Strong measurements give a better direct measurement of the quantum wave function
Giuseppe Vallone, Daniele Dequal

TL;DR
This paper demonstrates that strong measurements can directly measure the quantum wavefunction more accurately and precisely than weak measurements, challenging the traditional reliance on weak measurements for wavefunction reconstruction.
Contribution
It introduces a method for direct wavefunction measurement using measurements of arbitrary strength, showing strong measurements outperform weak ones in most cases.
Findings
Strong measurements outperform weak measurements in accuracy and precision.
Exact expression for the difference between reconstructed and original wavefunctions.

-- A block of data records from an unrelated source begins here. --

With DFT-PBE, we obtain for ordered Ga0.75Al0.25N [Pm] a Debye characteristic temperature from elastic data of 661.3 K. Calculations on a sheet of SnGeS3 [P21/c] (2 layers) with DFT-PBEsol yield a CBM depth below vacuum of 4.0 eV. With DFT-PBE, we obtain for Ta_W in double perovskite Ba2MgWO6 [Fm-3m] (1 in 4) a lattice parameter along the a axis of 8.198 Å, an average distance from the dopant site to its 6 nearest neighbors of 2.011 Å and a ΔV_atom/V_atom of 0.842 %. Calculations on ordered In0.2Ga0.8As0.4P0.6 [P1] with DFT-PBE (remark: doubtful: it includes the strain energy of another functional's geometry) yield a formation enthalpy of -0.3 eV/atom. With r²SCAN+rVV10, we obtain for H_i^× in ordered Ga0.25Al0.75N [Pmc21] (32-atom cell, from the pure elements) (remark: doubtful: it includes the strain energy of another functional's geometry) an E_form of 3.3 eV. Calculations on Ge_N (site 2 of 4) in YScAl4N6 [Cm] (1 in 18) with DFT-PBEsol yield a lattice parameter along the a axis of 5.742 Å, a b-axis lattice constant of 9.979 Å, a unit cell dimension c of 5.207 Å, an average distance from the dopant site to its 4 nearest neighbors of 2.390 Å and a ΔV_atom/V_atom of 3.996 %. With EAM (force field), we obtain for a (110)-oriented B2 AlPt surface (10.8 Å film) a surface energy of 1.4 J/m^2. With DFT-PBEsol, we obtain for ScAgP2S6 [P-31c] a theoretical widest band gap in the vicinity of the Fermi level of 1.822 eV and a theoretical HOMO-LUMO gap of 1.822 eV. Calculations on Sn_W in WSeTe [P63mc] (under -1.5% of biaxial strain in the (0001) plane, 1 in 8) with PBE+D3(BJ) yield a theoretical HOMO-LUMO gap of 0.142 eV. With DFT-PBE, we obtain for a (110)-oriented ordered Sc0.5Al0.5N surface [P4/mmm] (8.7 Å film) a theoretical minimum direct band gap of 1.426 eV. Calculations on a (100)-oriented FeCoB2 surface [I-4m2] (4.4 Å film) with DFT-r2SCAN yield a DOS within ~0.2 eV of EF of 0.590 states/eV per atom, a spin polarization ratio near the Fermi energy of -28.05 % and a largest local magnetic moment (spin contribution) of 2.355 Bohr magnetons. With DFT-PBEsol, we obtain for a (010)-oriented ordered Mg0.25Zn0.75O surface [Amm2] (11.7 Å film) (remark: doubtful: the cell's symmetry or starting geometry may have kept it from a lower structure) a CBM depth below vacuum of 5.9 eV. Calculations on the (100) surface of In2AlNAs2 [Imm2] (3.8 Å film) with DFT-r2SCAN yield an E_vac − E_VBM of 5.1 eV. Calculations on a (111)-oriented SrH2 surface [Fm-3m] (10.2 Å film) with DFT-PBE yield a CBM depth below vacuum of 2.5 eV. Calculations on a (11-20)-oriented Nb2C surface [P-3m1] (7.8 Å film) with PET-OMAD-S (machine-learned potential) yield a surface energy of 3.1 J/m^2. Calculations on a (11-20)-oriented ordered In0.5Ga0.5P0.5Sb0.5 surface [P3m1] (4.2 Å film) with DFT-PBEsol yield a CBM depth below vacuum of 3.9 eV. Calculations on the (10-10) surface of AuCuSn2 [P-3m1] (3.7 Å film) with DFT-PBEsol yield an electron work function of 4.4 eV. Calculations on the (111) surface of vacancy-ordered double perovskite Rb2TiCl6 [Fm-3m] (17.1 Å film) with DFT (LDA) yield an E_vac − E_VBM of 6.8 eV. With DFT-PBE, we obtain for Mo_Nb in HfNbCN [R3m] (1 in 7) a substitutional energy of 1.4 eV. With DFT-PBE, we obtain for a (11-20)-oriented CuGa2SiN4 surface [P-6m2] (4.8 Å film) an electron work function of 5.3 eV. Calculations on the (001) surface of LiNbO3 [C2/c] (19.6 Å film) with HSEsol yield a CBM depth below vacuum of 3.1 eV. Experimentally, LiNbO3 (R3c) has an electron affinity of 1.5 eV. With DFT-PBE, we obtain for a (010)-oriented ordered Cd0.5Zn0.5Se surface [Cm] (10.3 Å film) an E_vac − E_VBM of 5.7 eV. Calculations on a (100)-oriented Sc5InN6 surface [C2/m] (6.8 Å film) with BLYP yield a theoretical minimum direct band gap of 0.920 eV. With DFT-PBE, we obtain for Sb2STe2 [C2/m] a minimum interatomic distance of 2.650 Å.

Calculated properties

When HfCo₃B₂ (P6/mmm) is calculated with DFT (PBEsol), the density ρ is 10.50 g/cc and the density of states at the Fermi level is 0.40 per eV per atom.
We ran DFT (r2SCAN) on RbLuO₂ (R-3m) and found that its density ρ is 7.47 g/cc, its energy relative to competing phases is -98 meV atom⁻¹ and its cohesive energy of the solid is 5.64 eV per atom. When it is measured, the density is 7.6 g/cm³.
When demicheleite-(I) (bismuth thioiodide) is calculated with r2SCAN+D4, the density ρ is 6.47 g/cc and the energy relative to competing phases is -15 meV atom⁻¹. In experiments on BiSI (Pnma), the density is 6.87 g/cm³ (298 K, X-ray).
We ran DFT (r2SCAN) on Lu₂Au₃ (I4/mmm) and found that its density ρ is 15.21 g/cc, its energy relative to competing phases is 19 meV atom⁻¹, its cohesive energy of the solid is 4.69 eV per atom and its density of states at the Fermi level is 0.44 per eV per atom.
We ran DFT (r2SCAN) on CaLaB₂N₂ (Amm2) and found that its density ρ is 4.66 g/cc, its energy relative to competing phases is 119 meV atom⁻¹, its cohesive energy of the solid is 5.75 eV per atom and its density of states at the Fermi level is 0.24 per eV per atom.
When Sr2BiAlO6 (Fm-3m) is calculated with DFT (r2SCAN), the density ρ is 6.72 g/cc, the energy relative to competing phases is 38 meV atom⁻¹ and the cohesive energy of the solid is 5.10 eV per atom.
We ran DFT (r2SCAN) on KPt₃Al₂ (P6/mmm) and found that its density ρ is 10.29 g/cc, its energy relative to competing phases is 47 meV atom⁻¹, its cohesive energy of the solid is 4.96 eV per atom and its density of states at the Fermi level is 0.32 per eV per atom.
We ran DFT (r2SCAN) on Mn₂RhH (I-4m2) and found that its density ρ is 7.74 g/cc, its cohesive energy of the solid is 3.78 eV per atom and its density of states at the Fermi level is 0.28 per eV per atom.
When YNi₂Al₃ (P6/mmm) is calculated with r2SCAN+rVV10, the density ρ is 5.11 g/cc, the energy relative to competing phases is 25 meV atom⁻¹, the cohesive energy of the solid is 4.89 eV per atom and the density of states at the Fermi level is 0.47 per eV per atom.
We ran DFT (r2SCAN) on SrHgS₂ (R-3m) and found that its density ρ is 4.31 g/cc and its energy relative to competing phases is 68 meV atom⁻¹.
When InF3 (R-3c) is calculated with DFT (r2SCAN), the density ρ is 4.82 g/cc, the energy relative to competing phases is -919 meV atom⁻¹ and the cohesive energy of the solid is 4.06 eV per atom. In experiments on it, the density is 4.39 g/cm³ (hexagonal, 298 K) and the cohesive energy is 4.31 eV per atom (heats of formation).
When scandium monobismuthide (P6₃/mmc) is calculated with r2SCAN+rVV10, the density ρ is 7.73 g/cc, the cohesive energy of the solid is 4.24 eV per atom and the density of states at the Fermi level is 0.20 per eV per atom.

Defines the applicability range of weak measurement-based wavefunction reconstruction.
Abstract
Weak measurements have thus far been considered instrumental in the so-called direct measurement of the quantum wavefunction [Nature (London) 474, 188 (2011)]. Here we show that direct measurement of the wavefunction can be obtained by using measurements of arbitrary strength. In particular, in the case of strong measurements, i.e. those in which the coupling between the system and the measuring apparatus is maximum, we compared the precision and the accuracy of the two methods, by showing that strong measurements outperform weak measurements in both for arbitrary quantum states in most cases. We also give the exact expression of the difference between the reconstructed and original wavefunctions obtained by the weak measurement approach: this will allow to define the range of applicability of such method.